▶ What the task requires: In the following listing, find the lines containing "crystal" and report them.
** Opening Material to process block **
Computed values

the D1a WNi₄(231) surface (spin polarisation off) was studied in r2SCAN, where its electron work function equals 4.84 eV.

Within r2SCAN+U, Sr₃ZnV₁₂O₃₂ (Cm) (remark: the magnetic order is undecided) is found to have a total magnetic moment per atom of 0.08 μB/atom.

AlSiTe3 (P-31m) was studied in G0W0 with spin-orbit coupling, where its calculated band gap Eg equals 1.64 eV.

HgCdTeSe (I2₁2₁2₁) was studied in the study of doping limits (r2SCAN+rVV10, against HSE06's band edges), where its EF − EV at the p-type doping limit equals -0.19 eV, its n-type doping limit below the CBM equals -0.57 eV and its lower of the n-type and p-type doping limits equals -0.57 eV.

Sc4BiS2 (Cmcm) was studied in r2SCAN+rVV10, where its E_f equals -1.52 eV per atom.

Within r2SCAN, Gd₂RhSi₃ (P6/mmm) is found to have a total magnetic moment per atom of 1.21 μB/atom.

Ti₄₇ReIn₁₆ (Cm) was studied in PBEsol, where its E_f equals -0.16 eV per atom.

Within r2SCAN, the La₄Te₃S(01-18) surface (R-3m) (remark: on (01−18), next to La) is found to have a dissociative adsorption barrier of gas-phase NH₃ (r2SCAN) of 0.45 eV.

Within r2SCAN+rVV10, YbNiSn (Pnma) is found to have a V/N of 19.7 Å³ per atom. In experiments on it, the volume is 19.56 Å³/atom (diffraction).

Within r2SCANh, Cu₈In₇GaSe₈S₈ (C2) is found to have an E_f of -0.65 eV per atom.

the ThPt₂Al₂(112) surface (P4/nmm) was studied in the study of adsorption in HSE06+D4 (starting from r2SCAN's structures), where its O adsorption energy (HSE06+D4) equals -2.54 eV.

Within r2SCAN+rVV10, against HSE06's band edges, Ag at the Cd position (Ag_Cd) in Cd₇ZnTe₈ (F-43m) is found to have an EA − EV of 0.19 eV and a deepest defect level measured from the nearest band edge of 0.19 eV.

Ni₂VGa (Fm-3m) was studied in r2SCAN, where its rigidity modulus equals 47 GPa and its elastic modulus equals 132 GPa.

BaPbSi₂O₆ (P2₁) was studied in HSE06, where its calculated minimum direct band gap equals 4.89 eV.

CaMg₂₈Cd₂ZnO₃₂ (I4/mmm) was studied in r2SCANh, where its E_f equals -2.80 eV per atom.

Within r2SCAN, MoPt₅ (C2/m) is found to have a total magnetic moment per atom of 0.00 μB/atom.

Within r2SCAN, Ca₃Ir₄Si₄ (I-43m) is found to have a {100} Wulff area fraction of 3 %.

Sc₃AsTe₂ (C2/m) was studied in r2SCAN, where its hydrogen adsorption energy calculated with the r²SCAN functional equals 0.04 eV, its chlorine adsorption energy calculated with the r²SCAN functional equals -2.12 eV and its r2SCAN-calculated ΔΔE_ads(H − Cl) equals 2.16 eV.

Within G0W0 from r2SCAN (with r2SCAN's spin-orbit coupling added), β-NaFeO2-type LiGaSe₂ is found to have a smallest direct bandgap in single-shot GW (G₀W₀) with spin–orbit effects of 3.67 eV and a calculated offset of the smallest direct gap above the band gap in G0W0 with SOC of 0.00 eV.

Within r2SCAN, Sm₂Ti₂O₇ (Fd-3m) is found to have a compression modulus of 202 GPa. When it is measured, the bulk modulus is 185.4 GPa (pyrochlore, single crystal, single-crystal high-pressure XRD).

Ti₈CN₂ (C2/m) (slab: large) was studied in RPBE, where its energy of chlorine adsorption with the revised Perdew–Burke–Ernzerhof (RPBE) functional equals -2.759 eV.

Within r2SCAN, Cs₃MgF₅ (P4/mmm) is found to have a Wulff-shape surface energy Σγ_hkl A_hkl/ΣA_hkl of 0.20 J m-2, a surface area fraction of the dominant form on the equilibrium crystal shape of 56 %, a flatness of the equilibrium crystal shape of 2.36, an elongation of the equilibrium morphology of 1, a sphericity of the equilibrium crystal shape of 0.76 and a formation energy ΔEf for a 5 nm crystallite of -3.186 eV per atom.

Within LDA, a N interstitial defect (Nᵢ) in Pt₅Te₄ (P2₁/c) is found to have an interstitial nitrogen binding energy of -2.86 eV, a relaxation volume Ω_rel of an interstitial nitrogen atom of 10.5 Å³ and a change in total magnetic moment of the cell on adding one N atom of 0.00 μ_B.

Within r2SCAN+rVV10, HfGeTe (P4/nmm) (no spin) is found to have an E_f of -0.78 eV per atom.

Within HSE06, Sc₇CrV₈O₃₂ (C2) is found to have a calculated band gap Eg of 3.51 eV.

CuZnZrTe₃ (C2/m) was studied in r2SCAN, where its density ρ equals 6.30 g/cm^3, its energy relative to competing phases equals 141 meV atom⁻¹, its atomization energy per atom equals 3.55 eV per atom and its DOS at EF equals 0.48 per eV per atom.

Within RPBE, the Ir₂BeAl(110) surface (Fm-3m) is found to have a CO adsorption energy (RPBE) of -2.072 eV.

double perovskite La₂MgSnO₆ was studied in an estimate of Ce³⁺'s light (r2SCAN+U ΔSCF and a learned potential's force constants, scaled to measurement), where its estimated Ce³⁺ 5d–4f photoluminescence (PL) energy equals 3.49 eV.

Within r2SCAN, the Ti₂W(20-21) surface (P-3m1) is found to have an electron work function of 3.51 eV.

Within r2SCAN, HoAuIn (P-62m) (remark: 4f moments left out) is found to have a total magnetic moment per atom of 0.00 μB/atom.

BiPd2Te3 (P-3m1) was studied in r2SCAN, where its E_f equals -0.32 eV per atom.

Tb₄TeSe₃ (P6₃/mmc) was studied in r2SCAN+rVV10, where its E_f equals -1.98 eV per atom.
** Closing Material to process block **
▶ Response to this task:
Within r2SCAN, Sm₂Ti₂O₇ (Fd-3m) is found to have a compression modulus of 202 GPa. When it is measured, the bulk modulus is 185.4 GPa (pyrochlore, single crystal, single-crystal high-pressure XRD).
Within r2SCAN, Cs₃MgF₅ (P4/mmm) is found to have a Wulff-shape surface energy Σγ_hkl A_hkl/ΣA_hkl of 0.20 J m-2, a surface area fraction of the dominant form on the equilibrium crystal shape of 56 %, a flatness of the equilibrium crystal shape of 2.36, an elongation of the equilibrium morphology of 1, a sphericity of the equilibrium crystal shape of 0.76 and a formation energy ΔEf for a 5 nm crystallite of -3.186 eV per atom.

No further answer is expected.